Blake Morgan – CRAZY TOUR STORIES
In this Crazy Tour Stories segment, the power pop artist, Blake Morgan, shares one of his stories from being on the road.
In this Crazy Tour Stories segment, the power pop artist, Blake Morgan, shares one of his stories from being on the road. You can check out the story, after the break.
After 160,000 miles on tour over the past six years, I have many crazy stories, but perhaps my favorite is my first. My very first band gig in fact.
I’d started out on a path to be a concert pianist, but Rock ’n Roll soon took me by the heart and throat, and I never looked back. When I was 13 years old, I saved up all my money from my summer job and bought a Roland Juno 106 (a really cool synthesizer that later, as an adult, I sold for reasons passing understanding). Because I had this keyboard, some kids at my school who were older than me asked if I wanted to join their band. This is, in truth, how many bands actually get their start: someone has a piece of gear the band needs, so they’re in.

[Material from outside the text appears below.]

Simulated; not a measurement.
{"formula": "Ba(NH3)2(BH4)2", "space_group": "Pnc2", "property": "infrared spectrum", "method": {"name": "r²SCAN+rVV10, from the harmonic vibrations at Γ and the Born charges, with the response to a field in r²SCAN", "program": "dft", "known_error": "In our tests of r²SCAN on 200 measured infrared and Raman lines of 41 crystals, half of the frequencies were within 1.6% and nine in ten within 7%, soft ones worst, but no intensity was compared with a measurement."}, "notes": ["By symmetry, the optical modes are 28A2, seen in Raman spectra alone; and 27A1 + 28B1 + 28B2, seen in both Raman and infrared spectra.", "Only a few kinds of bond are examined in naming a mode's motion, so it may also stretch others.", "The lines are at their harmonic, transverse frequencies, and a negative one is imaginary. Stability away from Γ wasn't calculated. Intensities are areas, averaged over directions and for a mole of the formula as it's written. A relative one has the largest as 100, and is null where symmetry forbids the line. Brackets give the direction of the field that is absorbed. Only the main shares of the kinetic energy are given.", "Harmonic stretches of bonds to H lie several per cent above the real ones.", "The remaining notes are on the crystal's structure and ground state.", "The gap in r²SCAN+rVV10 is typically 20 to 30% too narrow, by our tests."], "caution": "Some of these results are doubtful; see the notes after them.", "structure": {"cell": {"a": 6.652, "b": 6.598, "c": 8.256}, "sites": [["Ba", "2a", 0, 0, 0.0142], ["B", "4c", 0.2265, 0.2538, 0.2597], ["N", "4c", 0.3136, 0.6999, 0.0123], ["H", "4c", 0.1187, 0.1458, 0.6699], ["H", "4c", 0.1164, 0.1536, 0.3486], ["H", "4c", 0.2667, 0.5661, 0.964], ["H", "4c", 0.333, 0.1393, 0.1818], ["H", "4c", 0.3293, 0.1305, 0.8404], ["H", "4c", 0.3646, 0.6649, 0.125], ["H", "4c", 0.4387, 0.7596, 0.449]], "relaxed_in": "r²SCAN+rVV10", "starting_structure": "a measured one from the Crystallography Open Database"}, "values": {"infrared_active_lines": 83, "strongest_line_cm-1": 2389, "its_intensity_km_per_mol": 416, "total_intensity_km_per_mol": 5089, "highest_polar_longitudinal_frequency_cm-1": 3544, "lines": [{"frequency_cm-1": -13, "symmetry": "B1 (∥ a)", "relative_intensity": 0, "raman_active": true, "kinetic_energy": "N 50%, H 39%", "motion": "shifts NH₃ groups"}, {"frequency_cm-1": 40, "symmetry": "B2 (∥ b)", "relative_intensity": 0, "raman_active": true, "kinetic_energy": "Ba 78%"}, {"frequency_cm-1": 57, "symmetry": "B1 (∥ a)", "relative_intensity": 0, "raman_active": true, "kinetic_energy": "Ba 73%, N 17%"}, {"frequency_cm-1": 57, "symmetry": "A2", "relative_intensity": null, "raman_active": true, "kinetic_energy": "Ba 53%, H 40%"}, {"frequency_cm-1": 68, "symmetry": "A1 (∥ c)", "relative_intensity": 4, "raman_active": true, "kinetic_energy": "N 45%, Ba 25%, H 19%", "motion": "shifts NH₃ groups"}, {"frequency_cm-1": 75, "symmetry": "B2 (∥ b)", "relative_intensity": 0, "raman_active": true, "kinetic_energy": "H 82%", "motion": "turns NH₃ groups"}, {"frequency_cm-1": 80, "symmetry": "A2", "relative_intensity": null, "raman_active": true, "kinetic_energy": "H 60%, Ba 29%", "motion": "turns NH₃ groups"}, {"frequency_cm-1": 97, "symmetry": "B2 (∥ b)", "relative_intensity": 0, "raman_active": true, "kinetic_energy": "N 77%, H 20%", "motion": "shifts NH₃ groups"}, {"frequency_cm-1": 97, "symmetry": "A2", "relative_intensity": null, "raman_active": true, "kinetic_energy": "N 73%, H 16%", "motion": "shifts NH₃ groups"}, {"frequency_cm-1": 105, "symmetry": "A1 (∥ c)", "relative_intensity": 0, "raman_active": true, "kinetic_energy": "H 95%", "motion": "turns NH₃ groups"}, {"frequency_cm-1": 112, "symmetry": "B1 (∥ a)", "relative_intensity": 3, "raman_active": true, "kinetic_energy": "H 92%", "motion": "turns NH₃ groups"}, {"frequency_cm-1": 114, "symmetry": "A2", "relative_intensity": null, "raman_active": true, "kinetic_energy": "N 61%, H 38%", "motion": "shifts NH₃ groups"}, {"frequency_cm-1": 114, "symmetry": "B2 (∥ b)", "relative_intensity": 13, "raman_active": true, "kinetic_energy": "H 34%, B 29%, Ba 20%"}, {"frequency_cm-1": 123, "symmetry": "B1 (∥ a)", "relative_intensity": 0, "raman_active": true, "kinetic_energy": "B 52%, H 31%, N 16%", "motion": "shifts BH₄ groups"}, {"frequency_cm-1": 141, "symmetry": "A1 (∥ c)", "relative_intensity": 0, "raman_active": true, "kinetic_energy": "N 74%, H 24%", "motion": "shifts NH₃ groups"}, {"frequency_cm-1": 155, "symmetry": "B1 (∥ a)", "relative_intensity": 0, "raman_active": true, "kinetic_energy": "N 54%, Ba 24%, H 20%", "motion": "shifts NH₃ groups"}, {"frequency_cm-1": 156, "symmetry": "B2 (∥ b)", "relative_intensity": 7, "raman_active": true, "kinetic_energy": "H 46%, N 37%, B 17%"}, {"frequency_cm-1": 162, "symmetry": "A1 (∥ c)", "relative_intensity": 22, "raman_active": true, "kinetic_energy": "B 55%, H 26%, N 19%", "motion": "shifts BH₄ groups"}, {"frequency_cm-1": 168, "symmetry": "B1 (∥ a)", "relative_intensity": 0, "raman_active": true, "kinetic_energy": "H 50%, B 39%"}, {"frequency_cm-1": 182, "symmetry": "A2", "relative_intensity": null, "raman_active": true, "kinetic_energy": "B 59%, H 29%", "motion": "shifts BH₄ groups"}, {"frequency_cm-1": 185, "symmetry": "B2 (∥ b)", "relative_intensity": 0, "raman_active": true, "kinetic_energy": "B 66%, H 33%", "motion": "shifts BH₄ groups"}, {"frequency_cm-1": 195, "symmetry": "A1 (∥ c)", "relative_intensity": 21, "raman_active": true, "kinetic_energy": "H 69%, B 28%", "motion": "turns BH₄ groups"}, {"frequency_cm-1": 202, "symmetry": "B1 (∥ a)", "relative_intensity": 20, "raman_active": true, "kinetic_energy": "B 43%, H 33%, N 18%", "motion": "shifts BH₄ groups"}, {"frequency_cm-1": 209, "symmetry": "B2 (∥ b)", "relative_intensity": 9, "raman_active": true, "kinetic_energy": "N 65%, Ba 19%", "motion": "shifts NH₃ groups"}, {"frequency_cm-1": 216, "symmetry": "B1 (∥ a)", "relative_intensity": 20, "raman_active": true, "kinetic_energy": "N 54%, Ba 22%", "motion": "shifts NH₃ groups"}, {"frequency_cm-1": 218, "symmetry": "A1 (∥ c)", "relative_intensity": 0, "raman_active": true, "kinetic_energy": "N 40%, B 39%, H 22%"}, {"frequency_cm-1": 224, "symmetry": "A2", "relative_intensity": null, "raman_active": true, "kinetic_energy": "B 65%, H 23%", "motion": "shifts BH₄ groups"}, {"frequency_cm-1": 237, "symmetry": "A2", "relative_intensity": null, "raman_active": true, "kinetic_energy": "N 70%, H 22%", "motion": "shifts NH₃ groups"}, {"frequency_cm-1": 242, "symmetry": "B2 (∥ b)", "relative_intensity": 10, "raman_active": true, "kinetic_energy": "B 63%, H 29%", "motion": "shifts BH₄ groups"}, {"frequency_cm-1": 250, "symmetry": "A1 (∥ c)", "relative_intensity": 3, "raman_active": true, "kinetic_energy": "N 42%, B 34%, H 24%"}, {"frequency_cm-1": 275, "symmetry": "A2", "relative_intensity": null, "raman_active": true, "kinetic_energy": "H 54%, B 40%"}, {"frequency_cm-1": 279, "symmetry": "A1 (∥ c)", "relative_intensity": 22, "raman_active": true, "kinetic_energy": "H 54%, B 42%"}, {"frequency_cm-1": 295, "symmetry": "B1 (∥ a)", "relative_intensity": 0, "raman_active": true, "kinetic_energy": "H 59%, B 39%"}, {"frequency_cm-1": 304, "symmetry": "B2 (∥ b)", "relative_intensity": 14, "raman_active": true, "kinetic_energy": "H 77%, B 18%", "motion": "turns BH₄ groups"}, {"frequency_cm-1": 314, "symmetry": "B2 (∥ b)", "relative_intensity": 7, "raman_active": true, "kinetic_energy": "H 84%", "motion": "turns BH₄ groups"}, {"frequency_cm-1": 320, "symmetry": "A2", "relative_intensity": null, "raman_active": true, "kinetic_energy": "H 87%", "motion": "turns BH₄ groups"}, {"frequency_cm-1": 327, "symmetry": "A2", "relative_intensity": null, "raman_active": true, "kinetic_energy": "H 61%, B 35%"}, {"frequency_cm-1": 334, "symmetry": "B1 (∥ a)", "relative_intensity": 4, "raman_active": true, "kinetic_energy": "H 86%", "motion": "turns BH₄ groups"}, {"frequency_cm-1": 346, "symmetry": "B1 (∥ a)", "relative_intensity": 0, "raman_active": true, "kinetic_energy": "H 92%", "motion": "turns NH₃ groups"}, {"frequency_cm-1": 356, "symmetry": "A1 (∥ c)", "relative_intensity": 0, "raman_active": true, "kinetic_energy": "H 97%", "motion": "turns BH₄ groups"}, {"frequency_cm-1": 388, "symmetry": "A1 (∥ c)", "relative_intensity": 53, "raman_active": true, "kinetic_energy": "H 93%", "motion": "turns NH₃ groups"}, {"frequency_cm-1": 417, "symmetry": "B2 (∥ b)", "relative_intensity": 0, "raman_active": true, "kinetic_energy": "H 94%", "motion": "turns NH₃ groups"}, {"frequency_cm-1": 437, "symmetry": "A1 (∥ c)", "relative_intensity": 0, "raman_active": true, "kinetic_energy": "H 91%", "motion": "turns NH₃ groups"}, {"frequency_cm-1": 438, "symmetry": "A2", "relative_intensity": null, "raman_active": true, "kinetic_energy": "H 92%", "motion": "turns NH₃ groups"}, {"frequency_cm-1": 444, "symmetry": "B2 (∥ b)", "relative_intensity": 25, "raman_active": true, "kinetic_energy": "H 92%", "motion": "turns NH₃ groups"}, {"frequency_cm-1": 445, "symmetry": "B1 (∥ a)", "relative_intensity": 25, "raman_active": true, "kinetic_energy": "H 91%", "motion": "turns NH₃ groups"}, {"frequency_cm-1": 458, "symmetry": "A2", "relative_intensity": null, "raman_active": true, "kinetic_energy": "H 94%", "motion": "turns NH₃ groups"}, {"frequency_cm-1": 475, "symmetry": "B2 (∥ b)", "relative_intensity": 0, "raman_active": true, "kinetic_energy": "H 99%", "motion": "turns BH₄ groups"}, {"frequency_cm-1": 481, "symmetry": "A1 (∥ c)", "relative_intensity": 0, "raman_active": true, "kinetic_energy": "H 99%", "motion": "turns BH₄ groups"}, {"frequency_cm-1": 490, "symmetry": "B1 (∥ a)", "relative_intensity": 0, "raman_active": true, "kinetic_energy": "H 99%", "motion": "turns BH₄ groups"}, {"frequency_cm-1": 497, "symmetry": "A2", "relative_intensity": null, "raman_active": true, "kinetic_energy": "H 100%", "motion": "turns BH₄ groups"}, {"frequency_cm-1": 1074, "symmetry": "B1 (∥ a)", "relative_intensity": 0, "raman_active": true, "kinetic_energy": "H 83%, B 17%", "motion": "bends BH₄ groups"}, {"frequency_cm-1": 1077, "symmetry": "B2 (∥ b)", "relative_intensity": 0, "raman_active": true, "kinetic_energy": "H 84%, B 16%", "motion": "bends BH₄ groups"}, {"frequency_cm-1": 1081, "symmetry": "A1 (∥ c)", "relative_intensity": 22, "raman_active": true, "kinetic_energy": "H 83%, B 17%", "motion": "bends BH₄ groups"}, {"frequency_cm-1": 1089, "symmetry": "A2", "relative_intensity": null, "raman_active": true, "kinetic_energy": "H 85%, B 15%", "motion": "bends BH₄ groups"}, {"frequency_cm-1": 1127, "symmetry": "B2 (∥ b)", "relative_intensity": 0, "raman_active": true, "kinetic_energy": "H 85%, B 15%", "motion": "bends BH₄ groups"}, {"frequency_cm-1": 1131, "symmetry": "A2", "relative_intensity": null, "raman_active": true, "kinetic_energy": "H 85%", "motion": "bends BH₄ groups"}, {"frequency_cm-1": 1132, "symmetry": "B1 (∥ a)", "relative_intensity": 24, "raman_active": true, "kinetic_energy": "H 84%, B 16%", "motion": "bends BH₄ groups"}, {"frequency_cm-1": 1138, "symmetry": "A1 (∥ c)", "relative_intensity": 2, "raman_active": true, "kinetic_energy": "H 85%", "motion": "bends BH₄ groups"}, {"frequency_cm-1": 1144, "symmetry": "B1 (∥ a)", "relative_intensity": 3, "raman_active": true, "kinetic_energy": "H 84%, B 16%", "motion": "bends BH₄ groups"}, {"frequency_cm-1": 1148, "symmetry": "B2 (∥ b)", "relative_intensity": 32, "raman_active": true, "kinetic_energy": "H 84%, B 16%", "motion": "bends BH₄ groups"}, {"frequency_cm-1": 1149, "symmetry": "A1 (∥ c)", "relative_intensity": 21, "raman_active": true, "kinetic_energy": "H 84%, B 16%", "motion": "bends BH₄ groups"}, {"frequency_cm-1": 1159, "symmetry": "A2", "relative_intensity": null, "raman_active": true, "kinetic_energy": "H 85%", "motion": "bends BH₄ groups"}, {"frequency_cm-1": 1168, "symmetry": "B2 (∥ b)", "relative_intensity": 44, "raman_active": true, "kinetic_energy": "H 85%", "motion": "bends NH₃ groups"}, {"frequency_cm-1": 1180, "symmetry": "B1 (∥ a)", "relative_intensity": 52, "raman_active": true, "kinetic_energy": "H 86%", "motion": "bends NH₃ groups"}, {"frequency_cm-1": 1236, "symmetry": "A2", "relative_intensity": null, "raman_active": true, "kinetic_energy": "H 85%", "motion": "bends NH₃ groups"}, {"frequency_cm-1": 1237, "symmetry": "A1 (∥ c)",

I’d already performed dozens of times as a solo pianist, but I was excited when we got our first band gig at CBGB’s, right down the street from where I grew up. Again, I was 13 but I was really small for my age, and I probably looked like I was six. We loaded into the venue, and the club wouldn’t let me in. “This child can’t come in here,” said Hilly, the well-worn and iconic owner of CB’s.
So, what to do? Well, here’s what we did: we smuggled me into the club inside our drummer’s bass drum case (we took the drum out first, thank goodness). I climbed in, we strapped the case up, and they carried me inside. My bandmates set up my keyboard for me, and just as the show started, I jumped out, got up on stage, and played the show. Hilly didn’t bother stopping us at that point, it was too late.
An auspicious beginning to my Rock ’n Roll career, and one I’m proud of because that kid who climbed into that case was so determined to do the show. He’d be in awe of who I am and what I’m doing now if, for no other reason than when I arrive at whatever venue I’m performing at now, I actually walk through the door on my own two feet. Progress.